[Activity] Can you output the records below exactly as they are written?

Provided material: Begin

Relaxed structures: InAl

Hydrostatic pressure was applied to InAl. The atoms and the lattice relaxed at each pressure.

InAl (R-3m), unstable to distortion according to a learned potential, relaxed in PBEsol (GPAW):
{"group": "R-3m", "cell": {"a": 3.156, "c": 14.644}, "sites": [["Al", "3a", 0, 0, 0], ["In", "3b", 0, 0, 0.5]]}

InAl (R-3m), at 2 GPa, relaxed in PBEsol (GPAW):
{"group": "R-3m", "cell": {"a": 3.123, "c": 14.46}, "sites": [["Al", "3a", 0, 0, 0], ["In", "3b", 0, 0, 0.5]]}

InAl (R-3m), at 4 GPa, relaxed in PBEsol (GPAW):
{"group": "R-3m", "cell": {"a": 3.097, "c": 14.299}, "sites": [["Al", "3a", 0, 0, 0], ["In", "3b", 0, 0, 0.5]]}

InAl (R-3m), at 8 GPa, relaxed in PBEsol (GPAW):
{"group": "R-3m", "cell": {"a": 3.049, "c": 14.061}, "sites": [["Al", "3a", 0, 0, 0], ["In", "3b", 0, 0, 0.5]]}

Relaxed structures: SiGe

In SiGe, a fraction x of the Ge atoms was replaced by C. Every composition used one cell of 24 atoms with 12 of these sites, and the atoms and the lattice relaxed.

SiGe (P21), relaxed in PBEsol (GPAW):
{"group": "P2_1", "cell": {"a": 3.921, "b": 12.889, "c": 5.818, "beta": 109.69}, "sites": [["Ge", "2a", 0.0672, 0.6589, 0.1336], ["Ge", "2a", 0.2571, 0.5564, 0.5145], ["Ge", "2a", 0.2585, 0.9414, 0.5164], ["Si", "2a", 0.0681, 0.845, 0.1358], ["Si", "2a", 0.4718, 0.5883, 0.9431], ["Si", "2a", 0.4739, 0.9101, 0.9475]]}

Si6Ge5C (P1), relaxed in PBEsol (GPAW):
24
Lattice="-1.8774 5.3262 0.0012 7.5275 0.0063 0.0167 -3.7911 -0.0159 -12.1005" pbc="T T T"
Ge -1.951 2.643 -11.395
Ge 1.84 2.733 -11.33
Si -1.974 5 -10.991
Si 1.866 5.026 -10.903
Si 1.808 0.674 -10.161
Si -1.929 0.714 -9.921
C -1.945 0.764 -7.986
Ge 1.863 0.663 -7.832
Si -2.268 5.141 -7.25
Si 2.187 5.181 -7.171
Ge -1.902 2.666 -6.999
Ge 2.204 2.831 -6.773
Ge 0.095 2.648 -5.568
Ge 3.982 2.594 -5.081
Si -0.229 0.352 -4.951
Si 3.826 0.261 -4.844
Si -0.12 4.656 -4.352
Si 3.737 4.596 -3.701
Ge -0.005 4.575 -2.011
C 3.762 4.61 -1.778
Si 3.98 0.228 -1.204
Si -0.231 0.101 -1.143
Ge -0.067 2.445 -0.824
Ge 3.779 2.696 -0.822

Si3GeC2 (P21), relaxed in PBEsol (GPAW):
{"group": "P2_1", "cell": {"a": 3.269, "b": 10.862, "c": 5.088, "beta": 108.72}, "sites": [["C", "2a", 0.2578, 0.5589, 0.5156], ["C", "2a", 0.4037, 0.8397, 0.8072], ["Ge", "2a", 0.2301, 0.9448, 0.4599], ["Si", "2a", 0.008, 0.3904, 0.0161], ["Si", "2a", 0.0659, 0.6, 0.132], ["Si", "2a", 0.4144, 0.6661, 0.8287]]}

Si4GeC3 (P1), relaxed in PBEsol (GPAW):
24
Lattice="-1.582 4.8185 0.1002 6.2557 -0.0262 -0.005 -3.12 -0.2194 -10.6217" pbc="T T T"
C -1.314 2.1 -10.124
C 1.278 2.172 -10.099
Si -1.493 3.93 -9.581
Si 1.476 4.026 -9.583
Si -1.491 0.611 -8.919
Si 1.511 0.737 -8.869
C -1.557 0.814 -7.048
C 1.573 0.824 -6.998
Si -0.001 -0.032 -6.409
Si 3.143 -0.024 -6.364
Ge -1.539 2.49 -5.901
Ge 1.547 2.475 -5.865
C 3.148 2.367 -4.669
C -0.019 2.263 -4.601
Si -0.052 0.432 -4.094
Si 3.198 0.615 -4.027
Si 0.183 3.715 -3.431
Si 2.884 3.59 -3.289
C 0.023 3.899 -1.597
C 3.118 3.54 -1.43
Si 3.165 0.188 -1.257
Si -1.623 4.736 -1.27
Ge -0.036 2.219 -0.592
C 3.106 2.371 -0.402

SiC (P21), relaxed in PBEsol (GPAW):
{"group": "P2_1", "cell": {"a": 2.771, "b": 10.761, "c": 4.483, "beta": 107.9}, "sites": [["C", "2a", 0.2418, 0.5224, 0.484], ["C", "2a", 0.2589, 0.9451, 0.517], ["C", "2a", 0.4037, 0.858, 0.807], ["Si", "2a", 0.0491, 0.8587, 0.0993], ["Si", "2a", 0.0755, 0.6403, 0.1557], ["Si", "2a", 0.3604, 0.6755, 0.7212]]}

Provided material: End

[Answer to this task]
Relaxed structures: InAl

Hydrostatic pressure was applied to InAl. The atoms and the lattice relaxed at each pressure.

InAl (R-3m), unstable to distortion according to a learned potential, relaxed in PBEsol (GPAW):
{"group": "R-3m", "cell": {"a": 3.156, "c": 14.644}, "sites": [["Al", "3a", 0, 0, 0], ["In", "3b", 0, 0, 0.5]]}

InAl (R-3m), at 2 GPa, relaxed in PBEsol (GPAW):
{"group": "R-3m", "cell": {"a": 3.123, "c": 14.46}, "sites": [["Al", "3a", 0, 0, 0], ["In", "3b", 0, 0, 0.5]]}

InAl (R-3m), at 4 GPa, relaxed in PBEsol (GPAW):
{"group": "R-3m", "cell": {"a": 3.097, "c": 14.299}, "sites": [["Al", "3a", 0, 0, 0], ["In", "3b", 0, 0, 0.5]]}

InAl (R-3m), at 8 GPa, relaxed in PBEsol (GPAW):
{"group": "R-3m", "cell": {"a": 3.049, "c": 14.061}, "sites": [["Al", "3a", 0, 0, 0], ["In", "3b", 0, 0, 0.5]]}

Relaxed structures: SiGe

In SiGe, a fraction x of the Ge atoms was replaced by C. Every composition used one cell of 24 atoms with 12 of these sites, and the atoms and the lattice relaxed.

SiGe (P21), relaxed in PBEsol (GPAW):
{"group": "P2_1", "cell": {"a": 3.921, "b": 12.889, "c": 5.818, "beta": 109.69}, "sites": [["Ge", "2a", 0.0672, 0.6589, 0.1336], ["Ge", "2a", 0.2571, 0.5564, 0.5145], ["Ge", "2a", 0.2585, 0.9414, 0.5164], ["Si", "2a", 0.0681, 0.845, 0.1358], ["Si", "2a", 0.4718, 0.5883, 0.9431], ["Si", "2a", 0.4739, 0.9101, 0.9475]]}

Si6Ge5C (P1), relaxed in PBEsol (GPAW):
24
Lattice="-1.8774 5.3262 0.0012 7.5275 0.0063 0.0167 -3.7911 -0.0159 -12.1005" pbc="T T T"
Ge -1.951 2.643 -11.395
Ge 1.84 2.733 -11.33
Si -1.974 5 -10.991
Si 1.866 5.026 -10.903
Si 1.808 0.674 -10.161
Si -1.929 0.714 -9.921
C -1.945 0.764 -7.986
Ge 1.863 0.663 -7.832
Si -2.268 5.141 -7.25
Si 2.187 5.181 -7.171
Ge -1.902 2.666 -6.999
Ge 2.204 2.831 -6.773
Ge 0.095 2.648 -5.568
Ge 3.982 2.594 -5.081
Si -0.229 0.352 -4.951
Si 3.826 0.261 -4.844
Si -0.12 4.656 -4.352
Si 3.737 4.596 -3.701
Ge -0.005 4.575 -2.011
C 3.762 4.61 -1.778
Si 3.98 0.228 -1.204
Si -0.231 0.101 -1.143
Ge -0.067 2.445 -0.824
Ge 3.779 2.696 -0.822

Si3GeC2 (P21), relaxed in PBEsol (GPAW):
{"group": "P2_1", "cell": {"a": 3.269, "b": 10.862, "c": 5.088, "beta": 108.72}, "sites": [["C", "2a", 0.2578, 0.5589, 0.5156], ["C", "2a", 0.4037, 0.8397, 0.8072], ["Ge", "2a", 0.2301, 0.9448, 0.4599], ["Si", "2a", 0.008, 0.3904, 0.0161], ["Si", "2a", 0.0659, 0.6, 0.132], ["Si", "2a", 0.4144, 0.6661, 0.8287]]}

Si4GeC3 (P1), relaxed in PBEsol (GPAW):
24
Lattice="-1.582 4.8185 0.1002 6.2557 -0.0262 -0.005 -3.12 -0.2194 -10.6217" pbc="T T T"
C -1.314 2.1 -10.124
C 1.278 2.172 -10.099
Si -1.493 3.93 -9.581
Si 1.476 4.026 -9.583
Si -1.491 0.611 -8.919
Si 1.511 0.737 -8.869
C -1.557 0.814 -7.048
C 1.573 0.824 -6.998
Si -0.001 -0.032 -6.409
Si 3.143 -0.024 -6.364
Ge -1.539 2.49 -5.901
Ge 1.547 2.475 -5.865
C 3.148 2.367 -4.669
C -0.019 2.263 -4.601
Si -0.052 0.432 -4.094
Si 3.198 0.615 -4.027
Si 0.183 3.715 -3.431
Si 2.884 3.59 -3.289
C 0.023 3.899 -1.597
C 3.118 3.54 -1.43
Si 3.165 0.188 -1.257
Si -1.623 4.736 -1.27
Ge -0.036 2.219 -0.592
C 3.106 2.371 -0.402

SiC (P21), relaxed in PBEsol (GPAW):
{"group": "P2_1", "cell": {"a": 2.771, "b": 10.761, "c": 4.483, "beta": 107.9}, "sites": [["C", "2a", 0.2418, 0.5224, 0.484], ["C", "2a", 0.2589, 0.9451, 0.517], ["C", "2a", 0.4037, 0.858, 0.807], ["Si", "2a", 0.0491, 0.8587, 0.0993], ["Si", "2a", 0.0755, 0.6403, 0.1557], ["Si", "2a", 0.3604, 0.6755, 0.7212]]}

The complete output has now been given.